With 2010 halfway complete, the suits in Hollywood have much to be happy about and an equal, if not greater, amount of serious negatives. Business is up and most of the live-action movies released thus far have largely performed according to expectations.

The biggest bit of bad news is that the majority of these same films are severely lacking in quality and three of the four best movies of the year are animated. While great for children and families, this isn’t so wonderful for the industry’s highly desired 18 to 25 demographic, people who steadfastly avoid animation.

“Despicable Me” could be the young adult animated movie Hollywood has been trying in vain to create since the dawn of the medium. It is whip-smart, prickly, topical and just sinister enough to appeal to anyone allergic to standard homespun, sickly-sweet animated fare.

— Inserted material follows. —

First-principles data

| Compound | Case | Functional | Remark | C_Q(²H) [MHz] | Quadrupolar asymmetry parameter η_Q |
|---|---|---|---|---|---|
| low-density amorphous InGaZnO₄ (4.75 g/cm³) | H atom (neighbours In at 2.03 Å (which has 5 O), In at 2.07 Å (5 O), In at 2.35 Å (4 O); nearest O at 2.64 and 2.70 Å) at an O vacancy holding one H (charge +1; as H on metal; the missing O was bonded to 3 In; nearest metals In at 2.0 Å, In at 2.2 Å, In at 2.3 Å, Ga at 3.2 Å and Zn at 3.6 Å) | r²SCAN | such values missed their lab check, which had only other elements; a learned potential made the glass | 0.028 | 0.45 |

Owing a great deal to the TV versions of “Rocky & Bullwinkle” and “The Addams Family,” Mad Magazine’s “Spy vs. Spy” and a little of Stanley Kubrick’s “Dr. Strangelove,” “Despicable Me” might not be to everyone’s liking but it is easily the most interesting animated film since “WALL-E.”

Moving with an assured yet stilted gait and looking like a cross between Uncle Fester from “The Addams Family,” the Grinch and Dr. Evil, Gru (Steve Carell) is the world’s acknowledged top criminal and a mad scientist to boot. His home is adorned with tributes to famous outlaws of the past along with antique weapons and the occasional torture device. Warm and cuddly Gru is not.

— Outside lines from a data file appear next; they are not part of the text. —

tetragonal B₂CCeRh₂ (space group I4/mmm, No. 139) | r2SCAN | interband contribution to ε2 at 0.5 eV: 70 | interband contribution to ε2 at 0.75 eV: 49 | interband contribution to ε2 at 1 eV: 38 | interband contribution to ε2 at 1.25 eV: 33 | interband contribution to ε2 at 1.5 eV: 29 | interband contribution to ε2 at 2 eV: 23
monoclinic Al₂Au₃Zr₂ (space group C2/m, No. 12) | r2SCAN | interband contribution to ε2 at 0.5 eV: 41 | interband contribution to ε2 at 0.75 eV: 37 | interband contribution to ε2 at 1 eV: 33 | interband contribution to ε2 at 1.25 eV: 32 | interband contribution to ε2 at 1.5 eV: 33 | interband contribution to ε2 at 2 eV: 24
tetragonal Hf₂Ni₉Ta (space group P4/mmm, No. 123) | r2SCAN | interband contribution to ε2 at 3 eV: 27 | interband contribution to ε2 at 5 eV: 8.1
monoclinic Hf₂ZnZr (space group P2/m, No. 10) | r2SCAN | interband contribution to ε2 at 3 eV: 18 | interband contribution to ε2 at 5 eV: 6.7
tetragonal AuBi₂Y (space group I4/mmm, No. 139) | r²SCAN+rVV10 | interband contribution to ε2 at 0.5 eV: 63 | interband contribution to ε2 at 0.75 eV: 42 | interband contribution to ε2 at 1 eV: 39 | interband contribution to ε2 at 1.25 eV: 31 | interband contribution to ε2 at 1.5 eV: 32 | interband contribution to ε2 at 2 eV: 31
cubic Ga₁₆Pt₇Zr₆ (space group Fm3̄m, No. 225) | r2SCAN | interband contribution to ε2 at 3 eV: 20 | interband contribution to ε2 at 5 eV: 13
monoclinic La₂Pt₂Zn₃ (space group C2/m, No. 12) | r2SCAN | interband contribution to ε2 at 0.5 eV: 48 | interband contribution to ε2 at 0.75 eV: 40 | interband contribution to ε2 at 1 eV: 37 | interband contribution to ε2 at 1.25 eV: 31 | interband contribution to ε2 at 1.5 eV: 23 | interband contribution to ε2 at 2 eV: 18
Ca3Pd2In3Ge (space group P-62m) | r2SCAN | interband contribution to ε2 at 0.5 eV: 71 | interband contribution to ε2 at 0.75 eV: 52 | interband contribution to ε2 at 1 eV: 28 | interband contribution to ε2 at 1.25 eV: 25 | interband contribution to ε2 at 1.5 eV: 24 | interband contribution to ε2 at 2 eV: 20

When Gru discovers he’s been usurped by the obnoxious and peppy upstart Vector (Jason Segal), he mildly panics. Vector has just stolen Egypt’s Great Pyramid and Gru figures the only thing that can top that performance would be to steal the moon. Only momentarily stymied, Gru decides to infiltrate Vector’s lair in order to take back something with the unknowing assistance of three orphan girls selling cookies. In order to accomplish this he’ll have to temporarily adopt the girls, lull them into a false sense of security and then toss them by the wayside when he’s done. Heartwarming stuff, huh?

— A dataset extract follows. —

Simulation summary

Formula & Case & Theory & Remark & log10 uptake-rate ratio, Mo(110) over SiO2, at 150 °C (lower bound) & log10 uptake-rate ratio, Mo(110) over SiO2, at 250 °C (lower bound) & log10 uptake-rate ratio, Mo(110) over SiO2, at 350 °C (lower bound) & Upper limit of log10(R_Mo(110)/R_SiO2) for uptake at 150 °C & Upper limit of log10(R_Mo(110)/R_SiO2) for uptake at 250 °C & Upper limit of log10(R_Mo(110)/R_SiO2) for uptake at 350 °C \\
\hline
bare molybdenum(110) versus amorphous SiO2, OH coverage 4.1 nm⁻² & initial uptake of HfCl4 after the inhibitor ethanol (100 Pa; a layer with a one-molecule gap in each cell wherever it stays), precursor partial pressure 10 Pa & transition-state theory on optB88-vdW//r²SCAN+rVV10 (no better than guessing on published processes) & r2SCAN+rVV10 missed its lab check on sticking probabilities; first steps on ideal surfaces, not a film's selectivity; one patch of a glass that a learned potential made; the limits are for a further step that takes 1 s or no time; the slab has a lower form; this approach missed its lab check on selectivity; uptake on Mo(110) is rough & -13.3 & -14.0 & -14.4 & -7.0 & -6.4 & -5.9 \\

In an effort to help us make sense of Gru’s pointed demeanor and sharp edges, the four French filmmakers regularly interrupt the story with flashback sequences showing Gru as a child trying desperately to impress his domineering mother (an unrecognizable Julie Andrews). In addition to being double-over hilarious, these welcomed breaks go far in nurturing our empathy regarding Gru’s parent/child issues, stand-offish personality and pile-driving, overachieving nature.

Beating out the orphans in the charm department by just a nose are the hundreds, maybe thousands of yellow, capsule-shaped minions. For the better part of the last year, the minions have been the only characters used to market the film and children will adore them instantly. (Parent should be prepared for an onslaught of tie-in toy requests.) Speaking in a high-pitched, sped-up, incomprehensible babble, they assist Gru and his aging professor partner Dr. Nefario (Russell Brand) with good-natured, worker-bee fervor yet tend to miss their marks more than they hit them.

“Despicable Me” is the first feature release from upstart Illumination Entertainment and everything they’re doing — including a clever opening title sequence motion logo — echoes Pixar. Some might call the movie a Pixar rip-off and in part, they might be right. However, if you’re going to borrow or pinch, you might as well do so from the very best.